At the introduction of the district school budget hearing, Middletown schools’ business administrator Amy Gallagher said one of the “bigger areas” in the 2018-2019 budget focuses on creating 15 new “Safe School Officer” roles. The spending plan calls for a $455,952 expenditure for safe school officers, which Gallagher called “SSOs.”
The four security guards currently split between the district’s two high schools – Middletown North and Middletown South – are to be retrained and become part of that team.
“As you may or may not know, right now we don’t have security guards specifically assigned to the elementary schools,” Gallagher said. “This would assign security guards to the elementary schools and also bolster what we have in the middle schools and high schools.”
Earlier in the day, authorities in Maryland said a 17-year-old male student shot and wounded three other students at Great Mills High School with a handgun before he was stopped and died after a gun fight with an armed school resource officer on duty at the high school. One of the victims, a 16-year old girl, died later on Tuesday.
Middletown Schools Superintendent William O. George explained to about 35 parents in attendance how proposed SSOs are different from school resource officers. The main difference, George said, is that an SSO would not be permitted to carry a concealed firearm into the school. He emphasized that option is not on the table right now. SSOs are also school employees, while school resource officers are police department employees.
An SSO “works directly with the school system and will not be carrying a weapon but would be a retired law enforcement professional with background and training with other responsibilities in the school,” George explained.
George said school security discussions, in Middletown and across the county, have increased and accelerated recently. He met with the Monmouth County Superintendent of Schools’ roundtable, has had talks with the Monmouth County Police Chief Association and will meet soon with the Monmouth County Prosecutor’s Office as well as other state departments, said George.
“Maintaining a hardened front” is the main benefit of having an SSO in each of Middletown’s schools, George said.
While supportive of proposed security increases, some concerned parents spoke up during public comment to question the viability of retired professionals and whether or not concealed carry should be an option.
“If they don’t have any type of weapon, then what’s the difference between (an SSO) and just a retired elderly person running around if the school gets breached?” questioned resident Jen Rosen.
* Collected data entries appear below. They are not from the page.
Relaxed structures from a DFT study of C on As's site at the Ga core of the Lomer edge dislocation in GaAs (F-43m)

They can include metastable forms and reference structures, such as a clean host or a free molecule. Learned potentials proposed many of the starting structures, and made any amorphous part.

The defect in the dipole's cell (As279CGa280, charge +1), relaxed in r2SCAN:
560
Lattice="19.9079 -20.1493 -2.0116 19.9108 20.1493 1.9971 0 0 16.0337" pbc="T T T"
As 10.618 -5.318 -0.12
Ga 19.943 -18 -0.01
As 22.042 -16.57 -0.012
As 18.068 -16.503 -0.011
Ga 24.436 -12.296 -0.012
Ga 20.439 -12.248 -0.013
Ga 16.528 -12.11 -0.02
Ga 12.631 -11.959 -0.011
As 26.514 -10.895 -0.012
As 22.457 -10.818 -0.013
As 10.617 -10.654 -0.009
As 18.531 -10.746 -0.014
As 14.62 -10.633 -0.034
Ga 8.65 -6.66 -0.021
Ga 12.575 -6.664 -0.029
Ga 16.502 -6.556 -0.014
Ga 20.377 -6.477 -0.012
Ga 24.385 -6.472 -0.012
Ga 28.472 -6.384 -0.012
Ga 32.581 -6.384 -0.012
As 6.727 -5.224 -0.014
As 14.502 -5.225 -0.021
As 18.365 -5.036 -0.011
As 22.326 -5.027 -0.011
As 26.362 -4.977 -0.012
As 34.69 -4.978 -0.013
As 30.527 -4.858 -0.012
Ga 9.394 -1.32 -0.045
Ga 11.819 -1.32 -0.04
Ga 5.546 -0.834 -0.005
Ga 15.675 -0.835 -0.009
Ga 1.531 -0.744 -0.003
Ga 19.699 -0.745 -0.009
Ga 23.737 -0.697 -0.01
Ga 37.317 -0.696 -0.016
Ga 27.826 -0.617 -0.011
Ga 33.229 -0.617 -0.014
Ga 10.605 -4.055 1.944
As 19.545 -19.399 1.995
Ga 18.283 -15.081 1.99
Ga 22.257 -15.146 1.992
As 24.355 -13.757 1.99
As 20.328 -13.671 1.991
As 16.468 -13.494 1.987
Ga 18.538 -9.356 1.991
Ga 22.462 -9.372 1.991
Ga 26.505 -9.402 1.992
Ga 10.616 -9.316 1.997
Ga 14.626 -9.312 1.987
As 8.615 -7.991 1.995
As 12.62 -7.993 1.988
As 16.585 -7.925 1.99
As 20.48 -7.9 1.992
As 24.471 -7.934 1.992
As 28.514 -7.883 1.992
Ga 6.826 -3.877 1.996
Ga 14.393 -3.878 1.986
Ga 18.171 -3.627 1.994
Ga 22.141 -3.597 1.994
Ga 26.229 -3.521 1.993
Ga 34.825 -3.521 1.991
Ga 30.528 -3.363 1.992
As 8.78 -2.538 1.992
As 12.439 -2.54 1.998
As 5.107 -2.222 2
As 16.117 -2.222 1.996
As 20.058 -2.147 1.996
As 24.067 -2.115 1.995
As 36.984 -2.115 1.989
As 28.228 -2.02 1.993
As 32.825 -2.02 1.991
Ga 8.189 1.867 1.986
Ga 13.033 1.865 1.99
Ga 4.051 2.088 1.999
Ga 17.177 2.084 1.997
Ga 21.198 2.147 1.996
Ga 25.136 2.212 1.995
Ga 35.919 2.214 1.987
Ga 28.795 2.691 1.992
Ga 32.26 2.691 1.991
As 10.614 3.079 1.996
As 6.249 3.437 1.992
As 14.98 3.432 1.996
As 19.097 3.575 2
As 23.074 3.644 1.997
As 26.773 3.944 1.993
As 34.281 3.945 1.989
As 30.527 4.289 1.992
Ga 8.602 7.704 2
Ga 12.632 7.704 2
Ga 16.705 7.851 2.002
Ga 20.703 7.898 1.999
Ga 24.615 8.039 1.987
Ga 28.514 8.19 1.991
As 10.617 9.23 2
As 14.628 9.253 2
As 18.685 9.327 2
As 22.612 9.401 1.996
As 26.526 9.517 1.973
Ga 24.639 13.593 1.995
Ga 16.76 13.677 1.999
Ga 20.765 13.671 1.998
As 18.816 15.121 1.997
As 22.776 15.112 1.996
Ga 19.941 -17.996 3.999
As 22.041 -16.569 3.996
As 18.066 -16.496 3.998
Ga 24.437 -12.296 3.993
Ga 20.442 -12.248 3.996
Ga 16.542 -12.125 3.998
Ga 12.633 -11.963 4.001
As 26.515 -10.895 3.995
As 22.46 -10.819 3.994
As 10.617 -10.656 4.003
As 14.634 -10.655 3.998
As 18.534 -10.747 3.997
Ga 8.628 -6.662 4.007
Ga 12.597 -6.663 3.999
Ga 16.512 -6.563 3.997
Ga 20.381 -6.478 3.997
Ga 24.387 -6.473 3.997
Ga 28.473 -6.384 3.996
Ga 32.581 -6.385 3.996
As 10.615 -5.345 4.003
As 6.713 -5.227 4.007
As 14.515 -5.226 4
As 18.369 -5.037 3.999
As 22.329 -5.028 3.998
As 26.363 -4.977 3.997
As 34.689 -4.978 3.995
As 30.527 -4.858 3.996
Ga 9.393 -1.273 4.003
Ga 11.825 -1.274 4.005
Ga 5.542 -0.836 4.006
Ga 15.681 -0.837 4.002
Ga 1.529 -0.742 4.007
Ga 19.702 -0.742 4.001
Ga 23.738 -0.696 3.999
Ga 37.315 -0.695 3.993
Ga 27.826 -0.616 3.998
Ga 33.229 -0.616 3.995
As 7.745 0.499 4.002
As 13.48 0.495 4.007
As 3.67 0.687 4.005
As 17.559 0.685 4.003
As 21.595 0.749 4.002
As 25.629 0.824 4
As 35.425 0.826 3.993
As 29.284 1.353 3.997
As 31.77 1.354 3.996
Ga 10.615 4.608 4.004
Ga 6.412 4.881 4.002
Ga 14.818 4.878 4.005
Ga 18.882 5 4.003
Ga 22.86 5.067 3.999
Ga 26.683 5.318 3.997
Ga 34.372 5.319 3.993
Ga 30.528 5.593 3.994
As 8.584 6.194 4.003
As 12.648 6.193 4.004
As 16.785 6.388 4.005
As 20.813 6.474 4.003
As 24.675 6.654 3.993
As 28.518 6.854 3.995
As 32.537 6.855 3.992
Ga 10.618 10.737 4.004
Ga 14.639 10.746 4.004
Ga 18.68 10.775 4.004
Ga 22.604 10.792 4.001
Ga 26.517 10.838 3.995
As 16.673 12.214 4.003
As 20.662 12.247 4.002
As 24.557 12.223 3.999
As 12.629 12.266 4.003
Ga 22.966 16.521 4.001
Ga 19.001 16.552 4.001
As 21.081 18.003 4
As 19.547 -19.4 6.003
Ga 18.282 -15.08 6.005
Ga 22.255 -15.144 6.001
As 20.327 -13.67 6.001
As 24.349 -13.749 5.999
As 16.467 -13.493 6.01
Ga 18.538 -9.356 6.002
Ga 22.463 -9.372 6
Ga 26.505 -9.403 6
Ga 10.616 -9.316 6.008
Ga 14.626 -9.311 6.007
As 8.614 -7.992 6.018
As 12.619 -7.992 6.011
As 16.585 -7.925 6.005
As 20.481 -7.9 6.002
As 24.471 -7.934 6.001
As 28.514 -7.883 6
Ga 6.827 -3.878 6.021
Ga 14.395 -3.877 6.011
Ga 18.172 -3.628 6.004
Ga 22.142 -3.597 6.003
Ga 26.229 -3.521 6.001
Ga 34.825 -3.521 5.999
Ga 30.528 -3.363 6
As 8.781 -2.537 6.011
As 12.44 -2.54 6.016
As 5.108 -2.222 6.011
As 16.119 -2.222 6.007
As 20.059 -2.147 6.004
As 24.067 -2.115 6.003
As 36.984 -2.115 5.998
As 28.228 -2.02 6.002
As 32.825 -2.02 5.999
Ga 8.189 1.867 6.018
Ga 13.034 1.865 6.021
Ga 4.05 2.088 6.01
Ga 17.178 2.085 6.008
Ga 21.201 2.152 6.006
Ga 25.135 2.214 6.004
Ga 35.919 2.215 5.996
Ga 28.795 2.693 6.001
Ga 32.259 2.694 6
As 10.614 3.079 6.012
As 6.248 3.438 6.012
As 14.981 3.433 6.016
As 19.098 3.576 6.009
As 23.077 3.651 6.007
As 26.772 3.946 6.003
As 34.281 3.947 5.998
As 30.527 4.293 6
Ga 8.602 7.704 6.007
Ga 12.632 7.703 6.008
Ga 16.703 7.849 6.007
Ga 20.7 7.897 6.007
Ga 24.602 8.024 6.005
Ga 28.512 8.186 6.002
As 10.617 9.23 6.007
As 14.627 9.253 6.008
As 18.682 9.326 6.008
As 22.608 9.399 6.007
As 26.511 9.495 6.005
Ga 24.628 13.584 6.007
Ga 16.757 13.676 6.007
Ga 20.761 13.67 6.007
As 18.813 15.121 6.006
As 22.771 15.11 6.005
Ga 10.607 -4.055 6.062
Ga 19.942 -17.999 8.007
As 22.04 -16.568 8.004
As 18.067 -16.502 8.006
Ga 24.434 -12.293 8.004
Ga 20.438 -12.247 8.006
Ga 16.528 -12.109 8.017
Ga 12.631 -11.959 8.012
As 26.513 -10.893 8.005
As 22.456 -10.817 8.005
As 10.617 -10.654 8.015
As 18.53 -10.745 8.008
As 14.619 -10.632 8.03
Ga 8.65 -6.663 8.035
Ga 12.575 -6.662 8.026
Ga 16.501 -6.555 8.009
Ga 20.377 -6.477 8.006
Ga 24.385 -6.472 8.005
Ga 28.472 -6.384 8.005
Ga 32.581 -6.385 8.004
As 6.726 -5.226 8.028
As 14.501 -5.224 8.02
As 18.365 -5.036 8.008
As 22.326 -5.028 8.007
As 26.362 -4.977 8.005
As 34.69 -4.978 8.004
As 30.527 -4.858 8.005
Ga 5.548 -0.834 8.016
Ga 15.678 -0.835 8.012
Ga 1.531 -0.743 8.015
Ga 19.701 -0.744 8.009
Ga 23.737 -0.696 8.008
Ga 37.316 -0.696 8.002
Ga 27.826 -0.617 8.006
Ga 33.229 -0.616 8.003
As 7.761 0.475 8.027
As 13.466 0.47 8.031
As 3.672 0.686 8.014
As 17.558 0.684 8.012
As 21.594 0.748 8.009
As 25.629 0.824 8.008
As 35.425 0.825 8.001
As 29.283 1.353 8.004
As 31.771 1.354 8.003
Ga 10.615 4.614 8.014
Ga 6.405 4.894 8.01
Ga 14.824 4.89 8.013
Ga 18.884 5.001 8.012
Ga 22.861 5.068 8.013
Ga 26.684 5.319 8.008
Ga 34.371 5.32 8.003
Ga 30.528 5.593 8.006
As 8.583 6.198 8.012
As 12.649 6.197 8.013
As 16.79 6.395 8.014
As 20.815 6.475 8.013
As 24.676 6.655 8.016
As 28.518 6.855 8.008
As 32.536 6.855 8.004
Ga 10.618 10.737 8.012
Ga 14.639 10.746 8.012
Ga 18.68 10.774 8.012
Ga 22.604 10.791 8.013
Ga 26.517 10.838 8.015
As 16.673 12.214 8.012
As 20.661 12.246 8.011
As 24.557 12.222 8.013
As 12.629 12.266 8.012
Ga 22.967 16.521 8.01
Ga 19.002 16.552 8.01
As 21.082 18.002 8.008
As 10.614 -5.318 8.127
Ga 9.397 -1.319 8.051
Ga 11.821 -1.321 8.051
As 19.545 -19.4 10.011
Ga 18.285 -15.085 10.01
Ga 22.256 -15.145 10.009
As 20.327 -13.671 10.009
As 24.349 -13.749 10.008
As 16.47 -13.502 10.012
Ga 18.528 -9.352 10.012
Ga 22.457 -9.369 10.01
Ga 26.502 -9.401 10.009
Ga 10.616 -9.295 10.008
Ga 14.586 -9.268 10.038
As 16.573 -7.922 10.013
As 20.471 -7.898 10.012
As 24.466 -7.933 10.01
As 28.513 -7.882 10.009
Ga 6.834 -3.868 10.046
Ga 14.387 -3.866 10.035
Ga 18.163 -3.626 10.012
Ga 22.137 -3.597 10.011
Ga 26.227 -3.521 10.01
Ga 34.827 -3.521 10.008
Ga 30.528 -3.363 10.009
As 5.114 -2.217 10.019
As 16.113 -2.219 10.015
As 20.054 -2.149 10.014
As 24.065 -2.116 10.012
As 36.987 -2.116 10.006
As 28.227 -2.021 10.01
As 32.826 -2.021 10.007
Ga 8.181 1.886 10.016
Ga 13.041 1.88 10.019
Ga 4.049 2.091 10.017
Ga 17.179 2.088 10.015
Ga 21.199 2.148 10.013
Ga 25.136 2.212 10.013
Ga 35.919 2.214 10.005
Ga 28.795 2.691 10.009
Ga 32.26 2.691 10.008
As 10.614 3.086 10.018
As 6.241 3.449 10.013
As 14.987 3.442 10.019
As 19.099 3.577 10.017
As 23.075 3.645 10.015
As 26.773 3.945 10.011
As 34.281 3.945 10.007
As 30.527 4.289 10.008
Ga 8.601 7.706 10.016
Ga 12.632 7.706 10.017
Ga 16.706 7.853 10.018
Ga 20.703 7.898 10.018
Ga 24.615 8.039 10.023
Ga 28.514 8.19 10.013
As 10.617 9.232 10.016
As 14.629 9.254 10.017
As 18.686 9.328 10.019
As 22.612 9.401 10.018
As 26.525 9.516 10.037
Ga 24.639 13.592 10.018
Ga 16.76 13.676 10.016
Ga 20.765 13.671 10.016
As 18.816 15.121 10.014
As 22.776 15.111 10.015
As 8.647 -7.933 10.081
As 12.586 -7.931 10.074
As 8.84 -2.615 10.053
As 12.381 -2.615 10.058
Ga 10.606 -4.231 10.366
Ga 19.942 -17.999 12.015
As 22.04 -16.568 12.013
As 18.067 -16.502 12.014
Ga 24.435 -12.293 12.013
Ga 20.44 -12.248 12.013
Ga 16.538 -12.122 12.015
Ga 12.624 -11.957 12.018
As 26.513 -10.893 12.013
As 22.457 -10.817 12.012
As 14.628 -10.655 12.014
As 18.532 -10.748 12.014
As 10.617 -10.643 12.019
Ga 16.441 -6.555 12.014
Ga 20.35 -6.473 12.014
Ga 24.375 -6.471 12.014
Ga 8.952 -6.445 12.024
Ga 12.273 -6.446 12.017
Ga 28.469 -6.384 12.013
Ga 32.584 -6.384 12.013
C 10.616 -5.366 12.02
As 6.816 -5.254 12.024
As 14.412 -5.253 12.016
As 18.321 -5.04 12.015
As 22.309 -5.029 12.015
As 26.356 -4.978 12.014
As 34.696 -4.979 12.012
As 30.527 -4.859 12.013
Ga 9.382 -1.26 12.02
Ga 11.83 -1.263 12.021
Ga 5.54 -0.83 12.023
Ga 15.686 -0.832 12.018
Ga 1.53 -0.742 12.023
Ga 19.702 -0.743 12.016
Ga 23.738 -0.697 12.016
Ga 37.316 -0.696 12.01
Ga 27.826 -0.617 12.014
Ga 33.229 -0.616 12.011
As 7.737 0.507 12.018
As 13.489 0.498 12.024
As 3.667 0.691 12.021
As 17.563 0.687 12.02
As 21.596 0.748 12.017
As 25.629 0.823 12.017
As 35.425 0.825 12.009
As 29.284 1.352 12.013
As 31.77 1.352 12.012
Ga 10.616 4.617 12.021
Ga 6.406 4.894 12.019
Ga 14.823 4.89 12.022
Ga 18.883 5.001 12.021
Ga 22.858 5.063 12.019
Ga 26.685 5.318 12.016
Ga 34.37 5.319 12.011
Ga 30.528 5.59 12.012
As 8.583 6.199 12.02
As 12.649 6.198 12.021
As 16.79 6.395 12.023
As 20.814 6.474 12.022
As 24.673 6.647 12.019
As 28.52 6.853 12.016
As 32.535 6.853 12.012
Ga 10.618 10.738 12.021
Ga 14.641 10.747 12.021
Ga 18.686 10.777 12.023
Ga 22.614 10.795 12.022
Ga 26.555 10.88 12.046
As 16.677 12.215 12.02
As 20.67 12.249 12.021
As 24.568 12.225 12.022
As 12.631 12.266 12.02
Ga 22.977 16.522 12.019
Ga 19.007 16.553 12.019
As 21.088 18.001 12.017
Ga 10.603 -4.231 13.673
As 19.547 -19.401 14.019
Ga 18.285 -15.085 14.019
Ga 22.256 -15.145 14.018
As 20.328 -13.671 14.017
As 24.349 -13.75 14.017
As 16.471 -13.502 14.018
Ga 18.529 -9.353 14.016
Ga 22.457 -9.37 14.016
Ga 26.503 -9.402 14.017
Ga 10.617 -9.295 14.031
Ga 14.588 -9.27 13.99
As 8.648 -7.931 13.967
As 12.588 -7.933 13.958
As 16.574 -7.922 14.016
As 20.472 -7.898 14.017
As 24.467 -7.933 14.018
As 28.513 -7.883 14.018
Ga 6.832 -3.867 14.004
Ga 14.385 -3.867 13.995
Ga 18.161 -3.627 14.018
Ga 22.136 -3.597 14.018
Ga 26.227 -3.521 14.018
Ga 34.827 -3.521 14.016
Ga 30.528 -3.363 14.017
As 8.839 -2.614 13.981
As 12.38 -2.615 13.993
As 5.113 -2.218 14.026
As 16.111 -2.218 14.022
As 20.052 -2.149 14.019
As 24.064 -2.117 14.019
As 36.987 -2.116 14.014
As 28.227 -2.021 14.018
As 32.826 -2.021 14.015
Ga 8.182 1.885 14.023
Ga 13.041 1.881 14.025
Ga 4.049 2.091 14.026
Ga 17.179 2.087 14.024
Ga 21.199 2.148 14.022
Ga 25.136 2.212 14.021
Ga 35.919 2.213 14.013
Ga 28.795 2.69 14.017
Ga 32.259 2.69 14.016
As 10.615 3.085 14.024
As 6.241 3.449 14.024
As 14.987 3.443 14.028
As 19.099 3.577 14.026
As 23.075 3.645 14.023
As 26.773 3.943 14.019
As 34.281 3.944 14.015
As 30.527 4.289 14.017
Ga 8.602 7.706 14.025
Ga 12.632 7.706 14.025
Ga 16.706 7.853 14.026
Ga 20.702 7.898 14.025
Ga 24.606 8.027 14.022
Ga 28.521 8.192 14.019
As 10.617 9.232 14.025
As 14.629 9.254 14.025
As 18.685 9.328 14.026
As 22.611 9.399 14.024
As 26.517 9.495 14.022
Ga 24.699 13.592 14.023
Ga 16.77 13.677 14.024
Ga 20.793 13.676 14.024
As 18.834 15.119 14.022
As 22.82 15.107 14.022
As 7.761 0.474 16.01
As 13.464 0.47 16.016
As 3.672 0.686 16.029
As 17.557 0.683 16.027
As 21.593 0.747 16.025
As 25.628 0.823 16.025
As 35.425 0.824 16.017
As 29.283 1.352 16.022
As 31.77 1.352 16.021
Ga 10.616 4.614 16.028
Ga 6.406 4.894 16.028
Ga 14.824 4.89 16.031
Ga 18.883 5.001 16.029
Ga 22.858 5.062 16.028
Ga 26.685 5.318 16.023
Ga 34.37 5.319 16.018
Ga 30.528 5.589 16.021
As 8.583 6.198 16.029
As 12.649 6.197 16.029
As 16.79 6.395 16.031
As 20.814 6.474 16.03
As 24.673 6.647 16.025
As 28.52 6.853 16.022
As 32.535 6.853 16.018
Ga 10.618 10.738 16.029
Ga 14.641 10.747 16.029
Ga 18.686 10.777 16.029
Ga 22.614 10.795 16.026
Ga 26.556 10.88 15.999
As 16.677 12.215 16.028
As 20.67 12.249 16.026
As 24.569 12.226 16.025
As 12.631 12.266 16.029
Ga 22.976 16.522 16.025
Ga 19.006 16.553 16.026
As 21.087 18 16.023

“I think a trained law enforcement professional is fantastic – I think they add a value – but my question is on the age and the fitness,” she continued. “We’re talking about people who are retired for a reason.”
Maryellen Chappell, who has children in three district schools, said her husband is a retired police officer and that she wholly supports having an armed officer in the schools
“The time is now. We just had a shooting today. And you know what, there was one fatality, but that’s one fatality too much,” Chappell said. “But that guy was taken out by a security guard that was trained to take that person out.”
George reaffirmed that Middletown schools “are not having armed, concealed carry at this time,” but added this process could “create the opportunity for that in the future if that’s the direction over time.”
Also part of the budget increases to school security were a $160,000 cost for replacing the public address system at Middletown South, as well as at least $100,000 budgeted for replacing secure APR doors at the elementary schools.
The push for improved infrastructure highlights a two-year initiative where Middletown’s schools have budgeted $2.3 million over the past two years for security and surveillance measures.
The 2018-2019 proposed budget of approximately $141.6 million includes an estimated 1.8 percent school levy increase to homeowners in Middletown. A homeowner with a home assessed at the average value of $423,427 would pay approximately an additional $156 under the spending plan. The tax levy would generate over $2.4 million in new revenue for the school district.
The tentative budget will be voted on at the Board’s March 28 meeting and a public hearing and final adoption will likely occur at the April 25 meeting.